From: Tom Lane <tgl(at)sss(dot)pgh(dot)pa(dot)us>
To: elein(at)varlena(dot)com (elein)
Cc: pgsql-hackers(at)postgresql(dot)org
Subject: Re: Output functions with multiple arguments considered harmful
Date: 2005-04-30 21:31:28
Message-ID: (view raw, whole thread or download thread mbox)
Lists: pgsql-hackers
elein(at)varlena(dot)com (elein) writes:
> On Sat, Apr 30, 2005 at 04:17:59PM -0400, Tom Lane wrote:
>> It is trivial to crash 8.0's record_out
>> by lying to it about the rowtype of its first argument.

> Is it not as trivial to crash it if one passes bad data into it?
> Why is the oid arg worse than the data arg?

The first argument is presumably valid in itself (if not, you've got
worse problems than this).  The problem is that record_out was coded
to believe the second argument correctly gives the rowtype of the
first, so it could be induced to try to interpret the tuple using the
wrong tuple descriptor.  I've not bothered to try to construct an
actual crash scenario, but I'm sure Bad Things are possible.

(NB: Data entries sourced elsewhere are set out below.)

DFT results

Formula, Space group, System, Method, Result, expt.
FeP2, "Pnnm, #58", "temperature: 300, grain: 50", Boltzmann equation in PET-OMat (on a structure that the potential relaxed and DFT didn't), "mean LTC at room temperature (phonon Boltzmann equation, machine-learned force field) 69.20 W m⁻¹ K⁻¹; lattice thermal conductivity along the most conductive direction at room temperature from the Boltzmann transport equation with a machine-learned potential 79.20 W m⁻¹ K⁻¹; smallest principal value of the MLIP-based BTE lattice thermal conductivity tensor at room temperature 63.8 W m⁻¹ K⁻¹; κL,max/κL,min at room temperature (MLIP, BTE) 1.24; MLIP-BTE average κ_lat at room temperature with no isotope scattering 70.90 W m⁻¹ K⁻¹; average fractional linewidth Γ/ω at room temperature from the phonon BTE with an ML potential 0.2 %", -
Li2FeTeO6, P-1, -, r2SCAN+U, volume per atom 10 Å³/atom, -
K2CuP, "Cmcm, #63", -, r2SCAN+rVV10, net magnetic moment μ 0.0 μ_B/atom, -
MoO3, "P31m, #157", -, DD-r2SCANH with spin-orbit coupling, calculated bandgap energy 4.2 eV, MoO3 (Pnma): band gap 2.9 eV (crystalline)
PbIn2O4, "Fd-3m, #227", -, r2SCAN, formation energy -1.6 eV/atom, -
CaY2Co2, "R-3m, #166", -, r2SCAN, net magnetic moment μ 0.0 μ_B/atom, -
TlCuMnS2, "I-4m2, #119", -, r2SCAN, volume per atom 21 Å³/atom, -
LuScMg3Cd3, "Pmm2, #25", -, r2SCAN, formation energy -0.2 eV/atom, -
Within WC, FeCuC5N6O [I4mm] is found to have a maximum local spin moment of 0.619 Bohr magnetons.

Computed values

Hf2Zr2CN3 in Imm2, (010) in-plane biaxial strain of +2%, no out-of-plane cell relaxation
functional: DFT (PBE)
computed band gap: 0.00 eV

rock-salt LiCl in Fm-3m
functional: GW (G₀W₀@PBE)
computed band gap: 8.94 eV
experiment: band gap = 9.4 eV (rock salt, mostly low-temperature values)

First-principles data

SmPt₄Al₆ [P6̄m2, No. 187] was studied in r2SCAN, where its E$_{form}$ equals -1.11 eV per atom.

Ni2SnSe3 [P-3m1] was studied in r2SCAN+rVV10, where its E$_{form}$ equals -0.37 eV per atom.

Within r2SCAN, Ho3Te2 [Pnma] is found to have an E$_{form}$ of -1.22 eV per atom.

Fe$_{5}$AlSi$_{4}$ [P4/mmm] was studied in r2SCAN, where its E$_{form}$ equals -0.28 eV per atom.

BABF (BaAl(BO$_{3}$)F$_{2}$) [P$\bar{6}$2c] was studied in r2SCAN+rVV10, where its E$_{form}$ equals -3.50 eV per atom.

ordered Ga$_{0.5}$Al$_{0.5}$N [Pna2$_{1}$] was studied in r2SCANh, where its E$_{form}$ equals -1.16 eV per atom.

Gd3TaO7 [Cmcm] was studied in r2SCAN, where its E$_{form}$ equals -3.62 eV per atom.

clinopyroxene SrCoGe$_{2}$O$_{6}$ was studied in r2SCAN+U, where its E$_{form}$ equals -2.15 eV per atom.

Within r2SCAN, Co$_{5}$Sn$_{7}$ [I4mm] is found to have an E$_{form}$ of 0.08 eV per atom.

CaMgZn [Amm2] was studied in r2SCAN, where its E$_{form}$ equals -0.19 eV per atom.

KAu$_{2}$Cd$_{4}$ [P4$_{2}$/mnm] was studied in PBEsol, where its E$_{form}$ equals -0.21 eV per atom.

Within r2SCAN, La$_{2}$ZnNiO$_{6}$ [R$\bar{3}$] is found to have an E$_{form}$ of -2.55 eV per atom.

TbHfON [R3m] was studied in r2SCAN, where its E$_{form}$ equals -2.38 eV per atom.

Within r2SCAN, Al$_{3}$BN$_{4}$ [P1] (nonmagnetic calculation) is found to have an E$_{form}$ of -1.36 eV per atom.

AgBi3 [Imm2] was studied in rev-vdW-DF2, where its E$_{form}$ equals 0.12 eV per atom.

Within r2SCAN+U, Li$_{2}$NiO$_{3}$ [C2/m] is found to have an E$_{form}$ of -1.60 eV per atom.

Ti$_{2}$W$_{2}$C$_{3}$ [C2/m] was studied in r2SCAN, where its E$_{form}$ equals -0.58 eV per atom.

Bi$_{6}$WO$_{12}$ [R$\bar{3}$] was studied in r2SCAN+rVV10, where its E$_{form}$ equals -1.59 eV per atom.

VPd$_{2}$ [Immm] was studied in r2SCAN, where its E$_{form}$ equals -0.31 eV per atom.

Ca$_{3}$Pt$_{2}$Ge$_{3}$ [Cmcm] was studied in r2SCAN, where its E$_{form}$ equals -0.92 eV per atom.

MnPd$_{6}$Bi [P4/mmm] was studied in r2SCAN+rVV10, where its E$_{form}$ equals -0.32 eV per atom.

Bi$_{2}$Se$_{2}$S [R$\bar{3}$m] was studied in vdW-DF3-opt2, where its E$_{form}$ equals -0.40 eV per atom.

CaPd$_{3}$B [Pm$\bar{3}$m] (nonmagnetic calculation) was studied in r2SCAN+rVV10, where its E$_{form}$ equals -0.55 eV per atom.

Within r2SCAN+rVV10, rubidium carbonate (Rb$_{2}$CO$_{3}$) [P2$_{1}$/c] is found to have an E$_{form}$ of -1.93 eV per atom. Measurements on it find a formation enthalpy of -1133 kJ/mol, or -1.957 eV/atom (298 K).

## sinoite (disilicon dinitride oxide)
r2SCAN meta-GGA results
crystallographic density Dx: 2.802 g cm⁻³
average nearest-neighbor distance: 1.663 Å
a-axis length: 8.888 Å
lattice parameter b: 5.502 Å
c-axis lattice parameter: 4.856 Å
average bond length from Si to its 4 closest atoms: 1.699 Å
measured: density 2.84 g/cm³ (sinoite, calculated from X-ray cell), a = 8.872, b = 5.492, c = 4.849 Å (diffraction, on the paper's own axes)

## GdO in F-43m, (110) surface, 5.7 Å film
GGA-PBE results
remark: not the ground state
average nearest-neighbor distance: 2.207 Å
slab thickness d between the centres of the outermost atoms: 3.513 Å
closest atom–atom distance: 2.180 Å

Computed values

Na$_{2}$Li$_{3}$AuO$_{4}$ (C2/m)
functional: DFT (r2SCAN)
average QTAIM atomic volume of Na: 8.5 Å3
average QTAIM atomic volume of Li: 3.3 Å3
average QTAIM atomic volume of Au: 23.4 Å3
average QTAIM atomic volume of O: 16.9 Å3

Sc$_{3}$Zn$_{4}$Ge$_{4}$ (C2/m)
functional: DFT (r2SCAN)
average QTAIM atomic volume of Sc: 12.3 Å3
average QTAIM atomic volume of Zn: 15.7 Å3
average QTAIM atomic volume of Ge: 22.9 Å3

Ni$_{2}$Zn$_{3}$Ge (Fd$\bar{3}$m)
functional: DFT (r2SCAN)
average QTAIM atomic volume of Ni: 12.2 Å3
average QTAIM atomic volume of Zn: 13.2 Å3
average QTAIM atomic volume of Ge: 13.7 Å3

Ba$_{2}$Cu$_{2}$PaS$_{5}$ (C2/m)
functional: DFT (r2SCAN)
average QTAIM atomic volume of Ba: 25.9 Å3
average QTAIM atomic volume of Cu: 13.4 Å3
average QTAIM atomic volume of Pa: 19.7 Å3
average QTAIM atomic volume of S: 27.1 Å3

cubic spinel CuRh$_{2}$O$_{4}$
functional: r²SCAN+U
average QTAIM atomic volume of Cu: 12.8 Å3
average QTAIM atomic volume of Rh: 11.4 Å3
average QTAIM atomic volume of O: 10.5 Å3

Ba$_{2}$Cu$_{2}$SbAs (P$\bar{6}$m2)
functional: r²SCAN+rVV10
average QTAIM atomic volume of Ba: 27.2 Å3
average QTAIM atomic volume of Cu: 19.5 Å3
average QTAIM atomic volume of Sb: 35.7 Å3
average QTAIM atomic volume of As: 31.3 Å3

C10H12N2O8S2 (P-1)
functional: r²SCAN+rVV10
average QTAIM atomic volume of C: 10.6 Å3
average QTAIM atomic volume of H: 5.3 Å3
average QTAIM atomic volume of O: 16.7 Å3
average QTAIM atomic volume of N: 12.7 Å3
average QTAIM atomic volume of S: 3.9 Å3

Sc$_{10}$C$_{3}$Sb$_{4}$ (I4/mmm)
functional: DFT (r2SCAN)
average QTAIM atomic volume of Sc: 11.7 Å3
average QTAIM atomic volume of C: 17.1 Å3
average QTAIM atomic volume of Sb: 40.4 Å3

Ba2Pd4SnBi3 (P-4m2)
functional: r²SCAN+rVV10
average QTAIM atomic volume of Ba: 26.8 Å3
average QTAIM atomic volume of Pd: 23.2 Å3
average QTAIM atomic volume of Sn: 25.0 Å3
average QTAIM atomic volume of Bi: 27.9 Å3

Y$_{2}$Se$_{2}$S (Immm)
functional: r²SCAN+rVV10
average QTAIM atomic volume of Y: 14.9 Å3
average QTAIM atomic volume of Se: 36.3 Å3
average QTAIM atomic volume of S: 34.4 Å3

BaCaCdBi$_{2}$ (Cmc2$_{1}$)
functional: r²SCAN+rVV10
average QTAIM atomic volume of Ba: 31.2 Å3
average QTAIM atomic volume of Ca: 15.6 Å3
average QTAIM atomic volume of Cd: 26.8 Å3
average QTAIM atomic volume of Bi: 49.2 Å3

CsTl$_{2}$SbBr$_{6}$ (R3)
functional: r²SCAN+rVV10
average QTAIM atomic volume of Cs: 39.3 Å3
average QTAIM atomic volume of Tl: 34.0 Å3
average QTAIM atomic volume of Sb: 20.8 Å3
average QTAIM atomic volume of Br: 41.5 Å3

AgInGeO$_{4}$ (I$\bar{4}$)
functional: DFT (r2SCAN)
average QTAIM atomic volume of Ag: 21.7 Å3
average QTAIM atomic volume of In: 15.3 Å3
average QTAIM atomic volume of Ge: 7.8 Å3
average QTAIM atomic volume of O: 16.7 Å3

Ti6NbZn5 (Cmmm)
functional: DFT (r2SCAN)
average QTAIM atomic volume of Ti: 12.0 Å3
average QTAIM atomic volume of Nb: 21.4 Å3
average QTAIM atomic volume of Zn: 19.0 Å3

La$_{4}$Pt$_{3}$Si (Pmm2)
functional: DFT (r2SCAN)
average QTAIM atomic volume of La: 22.6 Å3
average QTAIM atomic volume of Pt: 29.5 Å3
average QTAIM atomic volume of Si: 26.5 Å3

CsRb$_{2}$NpCl$_{6}$ (P2$_{1}$/c)
functional: r²SCAN+U
average QTAIM atomic volume of Cs: 39.1 Å3
average QTAIM atomic volume of Rb: 29.9 Å3
average QTAIM atomic volume of Np: 21.1 Å3
average QTAIM atomic volume of Cl: 38.2 Å3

The whole thing is unnecessary anyway, because in the system as-released
every composite Datum is guaranteed to carry internal type labeling;
record_out should simply rely on that always, rather than believing a
type OID that comes from someplace else.

> Theoretically any time can be a super type which does complicate things.

Not really.  Every rowtype Datum will carry its own concrete type.

> I believe the generic types' output functions need to be able to be
> told what sort of thingy they are expecting to be.

That's exactly the thinking I think we need to get away from.  What I'm
really after here is enforcing the viewpoint that instances of generic
types (such as arrays and rows) have to be self-identifying as to just
which subtype they are.  If the info comes from outside the object
itself, it's unreliable.  We have already found ourselves forced to
adopt this position with respect to arrays and records, so I'm thinking
we want to make sure we don't make the same mistake yet again.